I have to say, in both of my divorces, the abusive behaviour increased when the economic position of our families increased. It came to a mismanagement of perceived power that comes with economic status.

ETA: I did go through a huge process of asking myself 'how did this happen to me?'
 
I think society in general turned a blind eye for generations that child abuse existed, that it happened in those other families (which is anyone other than in our own circle), because to admit to the truth that child abuse is happening all around us is unbareable.

Perhaps it is acknowledging that humans aren't the civilized beings we all like to believe we are, and we are not as safe as we like to believe.

There are many amongst us that mistreat others for the sense of power and some sort of gratification, and it has no boundaries. Perhaps doctors chose not to get involved because they don't want to risk their own reputation.

My mother asked for help from her doctor when she feared she would one day kill me, and he said if he wrote it down they would take away all of her kids not just me. He allowed her to walk out the door and didn't report her rather than get involved, we came from a family just like his, who knows what motivates a person.

Years later she became best friends with his wife, nothing was ever said about it. It was if I never existed, he knew it was happening but did nothing about it.

I guess it is a group that felt they were over looked because of their parents wealth, or social standing and for me that feels elitist.

The first thing my doctor asked when I finally revealed my abuse, was my mother an alcoholic? As if that was the immediate thought, that something was responsible for making it happen, that it is not just the actions of an evil person. People don't like to believe that others wish to harm others.
 
and to see a group with the title not to people like us - the attitude that kept so many people silent to the abuse I suffered.... argh.

Maybe you're miss reading the title as i would take that as "they think it doeant happen to the wealthy but here's proof that it does". Maybe the title reflecrs the misconception and shows that it is a misconception. Ive not read the book but it may be worth reading it cover to cover to understand what the author is trying to get across.

I come from a poor family and it was overlooked by everyone and not reported by me (the cop in the cult like to have sex with me with his gun out, loaded, and cocked and sometimes rape me with the gun itself to scare me and most of the time i ran away my step dad would call him to find me so i could be 'correctly punished' and so i feared the police and they made sure to pound into me that my bio dad knew and didnt care and that if taken away i would go some place worse therefore i told no one and though mostly the bruises and cuts were under clothes and cuts mostly inside of me, there were bruises and cuts visable at times and every one ignored it so its not just the wealthy that happens in).
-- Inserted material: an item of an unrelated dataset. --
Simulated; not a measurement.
{"formula": "SrMg3In", "space_group": "P2_1/m", "property": "optical response and colour of a metal", "method": {"name": "r²SCAN", "program": "dft", "known_error": "In our tests on 21 metals, its reflectance near 633 nm missed the measured one by 4 percentage points in the median, but by 19 to 28 in copper, TiN and AuAl₂, and in an earlier test by 38 in VN."}, "notes": ["The spectrum is that of independent particles, without local fields or spin–orbit coupling. The free electrons' damping isn't calculated, but taken as 0.1 eV. The transitions between bands are smeared by 0.1 eV, and their lifetimes, which would smooth peaks and dips, are left out.", "A reflectance is a flat surface's at normal incidence, and the colour is that of its mirror reflection in daylight. They and ε are means over polarisations. The film is free-standing and has that mean ε, and the sunlight is AM1.5G. The sphere is far smaller than the wavelength, and a value for a range is a mean over photon energy.", "The lowest plasmon is taken as the first energy at which ε₁ rises through zero with an ε₂ under 2, or under 5 if that zero is sharp. The strongest peak of energy loss can lie far higher. Over 8 eV ε₁ often grazes zero, so the plasmon can be many eV wide, and another zero could have counted. Its energy hasn't been tested against measurement."], "structure": {"cell": {"a": 7.782, "b": 4.713, "c": 8.125, "beta": 106.49}, "sites": [["Sr", "2e", 0.1944, 0.25, 0.1778], ["Mg", "2e", 0.0831, 0.25, 0.6369], ["Mg", "2e", 0.6642, 0.25, 0.477], ["Mg", "2e", 0.6731, 0.25, 0.1108], ["In", "2e", 0.4742, 0.25, 0.7443]], "relaxed_in": "r²SCAN", "starting_structure": "a calculated one from the Alexandria database"}, "values": {"unscreened_plasma_energy_of_free_electrons_eV": 3.63, "least_unscreened_plasma_energy_over_polarisations_eV": 3.0, "polarisation_of_plasmon_and_onset": "in the direction in which the crystal conducts best", "lowest_plasmon_eV": 10.3, "interband_onset_eV": null, "reflectance_percent": {"450 nm": 69, "550 nm": 66, "633 nm": 65, "650 nm": 64}, "permittivity_at_633_nm": {"ε1": -8.1, "ε2": 26}, "interband_ε2": {"0.5 eV": 68, "0.75 eV": 48, "1 eV": 35, "1.25 eV": 25, "1.5 eV": 20, "2 eV": 25, "3 eV": 8.3, "5 eV": 2.1}, "plasmonic_quality_−ε1/ε2_at_633_nm": 0.31, "colour_CIELAB": {"L*": 85, "a*": 0, "b*": -2, "C*": 2}, "sunlight_absorbed_by_an_opaque_piece_percent": 34, "daylight_through_a_10_nm_film_percent": 20, "width_of_hyperbolic_range_eV": 0.0, "absorption_of_a_small_sphere_in_water_um2_per_um3": {"400 to 700 nm": 15, "700 to 1350 nm": 5.7}, "mean_interband_ε2_from_800_to_2500_nm": 36}, "ground_state": {"method": "r²SCAN", "program": "dft", "energy_above_hull_meV_per_atom": 61, "magnetic_order": "none"}, "notes_on_the_results": {"notes": ["The free electrons' plasma energy is 3.63 eV (4.5 along b, 3.2 nearly perpendicular to the ab plane and 3.0 at 9° from a). The plasmon is given for light polarised in the direction in which the crystal conducts best. That polarisation's ε₁ first rises through zero at 1.41 eV, but with an ε₂ of 11 that is too damped to count as a plasmon. The lowest zero that is sharp, or has little loss, is the plasmon at 10.30 eV.", "Up to 8 eV, the mean ε₂ of the transitions between bands has a local peak of 27 at 1.9 eV. For light polarised in the direction in which the crystal conducts best, the ε₂ of the transitions between bands is already over 1 at 0.3 eV, the lowest energy that is looked at, so no onset is given. A clear window, in which it stays under 1 just above the plasmon, is looked for only where the plasmon lies under 5 eV.", "At 633 nm, depending on the polarisation, the reflectance runs from 61 to 69%, a contrast of 8 points.", "Between 0.5 and 5 eV, a small sphere of it in water absorbs with its most prominent peak at 1.42 eV, where its cross-section for each volume is 8.0 μm² per μm³ and ε is 0.51 + 11i for the polarisation that absorbs most. By 5 eV that cross-section has risen further, to 258. The sphere's plasmon needs ε₁ near −3.5 and a small ε₂.", "From 1.42 eV to 1.91 eV, ε₁ is negative for one polarisation and positive for another, and that is the widest of several such stretches. But to count as hyperbolic it has to be larger in size than ε₂ in both, and no such range is 0.05 eV wide. Within that stretch it comes nearest at 1.70 eV, where ε is −11 + 27i perpendicular to the bc plane and 9.5 + 23i along b."]}, "run_times": {"this_property": ["r²SCAN single point with independent-particle optics (10 atoms, 240 k-points, 120-point k-mesh for the optics, 142 bands, k·p interpolation between the k-points): 35 s on 16 vCPUs (AMD EPYC)."]}}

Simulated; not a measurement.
{"formula": "SrSnTeO6", "space_group": "P312", "property": "point defect", "of": {"defect": "Ni on Sn's site"}, "method": {"name": "r²SCAN supercell at one k-point, searched from several starting structures in PBEsol, corrected for its size, and set against HSE06's band edges", "program": "VASP 6.6.1, with our DFT code for the band edges and the permittivity, and pydefect 0.10.1 for the correction", "known_error": "Twenty-nine levels of Ti to Cu, nearly all in tetrahedral semiconductors, were 0.2 eV from measured ones on average, but both in gaps of over 3.5 eV were 0.8 too high; formation energies were 0.5 eV off for Schottky and Frenkel pairs, nearly all in halides, and a like calculation of neutral oxygen vacancies was 0.8 eV off."}, "notes": ["Charges from +2 to −4 were calculated, in a supercell of 72 atoms whose images lie 10.6 Å apart. There, at one mean-value k-point, away from Γ, VASP relaxed 34 defect structures with PBEsol, and then, with r²SCAN, the best at each charge that the defect held. A relaxation stops, often at its first step in the second functional, once it is predicted to gain under 4 meV more in the first or 8 meV in the second, and that gain is counted. One that runs out of steps may have up to 50 meV left. The size correction (after Kumagai and Oba) uses a static permittivity of 7.1 to 9.5 by axis.", "Only the nearest neighbours are listed, so longer bonds may be left out.", "The remaining notes are on the crystal's structure and ground state.", "The gap in r²SCAN is typically 20 to 30% too narrow, by our tests."], "caution": "Some of these results are doubtful; see the notes after them.", "structure": {"cell": {"a": 5.319, "c": 5.368}, "sites": [["Sr", "1a", 0, 0, 0], ["Sn", "1d", "1/3", "2/3", 0.5], ["Te", "1f", "2/3", "1/3", 0.5], ["O", "6l", 0.3847, 0.0186, 0.705]], "relaxed_in": "r²SCAN", "starting_structure": "a calculated one, made by putting other elements into a structure from the Materials Project or the Crystallography Open Database and relaxing it with the learned potential PET-OMat"}, "values": {"stable_charges": null, "transition_levels": null, "formation_energy_with_fermi_level_at_valence_band_top_eV": null, "formation_energy_with_fermi_level_in_mid_gap_eV": null}, "ground_state": {"method": "r²SCAN", "program": "our DFT code", "energy_above_hull_meV_per_atom": 0, "magnetic_order": "none"}, "notes_on_the_results": {"notes": ["The band edges are HSE06's, by our DFT code, 4.6 eV apart. Aligned by the mean electrostatic potential, HSE06's valence-band top lies 0.84 eV below r²SCAN's, and its conduction-band bottom 0.29 eV above r²SCAN's, whose gap is 3.46 eV with the supercell's settings. These values leave out spin–orbit coupling, which hardly changes the ground state's gap. Unless it is said below, a deep level stays put while those edges move, so its depth changes by that edge's shift.", "The defect's levels aren't settled, since at a charge of −4 a run didn't finish or didn't settle.", "The study goes on without counting those runs of the defect, so none of the numbers below is settled. That leaves no calculated state at a charge of −4, though one there may be stable. It may lie far lower, so any formation energy below may be far too high, and any charge beyond those that were calculated is a guess. As the Fermi level rises through the gap, the defect's charge goes from +1 to 0, then −1, then −2. (+1/0) lies 0.73 eV above the valence-band top and 3.86 eV below the conduction-band bottom. (0/−1) lies 2.97 eV above the valence-band top and 1.63 eV below the conduction-band bottom. (−1/−2) lies 3.73 eV above the valence-band top and 0.86 eV below the conduction-band bottom.", "At a charge of −2, with two unpaired electrons and 84% of the atoms' spin on one Ni, it has 6 O at 2.07 Å, where Sn had 6 O at 2.07 Å. At a charge of −1, with one unpaired electron and 76% of the atoms' spin on one Ni, it has 6 O at 1.90 to 2.10 Å, where Sn had 6 O at 2.07 Å. At a charge of 0, it has 6 O at 1.90 Å, where Sn had 6 O at 2.07 Å. At a charge of +1, with one unpaired electron and 31% of the atoms' spin on one Ni and two O, it has 6 O at 1.89 Å, where Sn had 6 O at 2.07 Å.", "Formation energy, not settled: 0.86 eV with the Fermi level in mid-gap (0.13 eV at the valence-band top and −1.63 eV at the conduction-band bottom), under the conditions of growth that favour the defect most, with chemical potentials, counted from the elements at 0 K, of −1.34 eV for Ni and −3.66 eV for Sn, in equilibrium with O₂ gas at 1000 K and 1 bar, solid SrTeO₄ from the Materials Project and solid SrNi₂TeO₆ from our own calculations. Where the energy is below zero, the defect would form until it had moved the Fermi level.", "At a charge of −1 the defect can capture a hole from the valence-band top, which frees 2.97 eV. Its luminescence isn't settled, since its levels aren't, so these numbers are only for information. The atoms then move, by 2.3 amu^½ Å in mass-weighted distance, and give 1.04 eV to phonons, so the emission peaks at 1.93 eV. Of that relaxation, 0.40 eV is the correction for the cell's size, mostly for the ions' polarisation beyond it. The motion and its forces are only those within the cell. By the forces that set off that motion, the phonons' mean energy is 54 meV, and so the Huang–Rhys factor is 19. That makes the band 0.56 eV wide at half its height in the cold, and 0.63 eV at 300 K. The two states' parabolas cross 0.90 eV up, which is the classical barrier to capture without light. Any error in HSE06's gap passes into these energies.", "At a charge of −4 at least one starting structure didn't settle, or rearranged the whole cell, and is left out. Where Ni has a partly filled d or f shell, its levels are less sure, since r²SCAN misplaces such a shell."]}, "run_times": {"this_property": ["Our DFT code, r²SCAN single point (9 atoms, 81 k-points): 8 s on 4 vCPUs (AMD EPYC).", "Our DFT code, HSE06 single point with band energies (9 atoms, 4×4×4 k-mesh, bands at 1 k-point): 14 s on 16 vCPUs (Intel Xeon).", "Our DFT code, r²SCAN single point with band energies (9 atoms, 6×6×6 k-mesh, bands at 4 k-points): 16 s on 4 vCPUs (Intel Xeon Platinum 8259CL).", "Our DFT code, r²SCAN DFPT Γ-point phonons, permittivity and Born charges with their ground state (9 atoms, 81 k-points, further k-points of its own for the field's response): 53 s on 4 vCPUs (Intel Xeon 6975P-C).", "pydefect, finite-size charge corrections, 36 runs: 1 to 4 s each on 4 vCPUs, summing to 85 s.", "Its runs, timed or not, include those on the perfect crystal, and any on an element, but not those behind its hull of competing phases."]}}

the title I guess makes me angry

Its just titled after the book. Maybe look around and see what their actual message is because i bet its either people bringing awareness to this happening in upper class homes or a sort of book club. Just like the book then the movie "God's Not Dead" and the sequal along with the prayer movie now in theaters i believe (though i dont claim any religon) books and movies have blogs, forums, groups, followers etc.
 
My friend horseback rides and at her riding academy there was a couple who had son who was not potty trained at 6 years because he was so neglected. This couple was so wealthy and had so many connections they were never charged. She did anonymously report it to CPS. They investigated and the judge let these people off because he would go golfing with the husband. So sad.
 
I do understand the double-meaning you see in the title, JMH. The fact that money can buy silence is a very real issue. It's definitely a grabbing title, probably also meant to hilight the exact fact of what you're bringing up. It might be what's needed to gain awareness on the subject.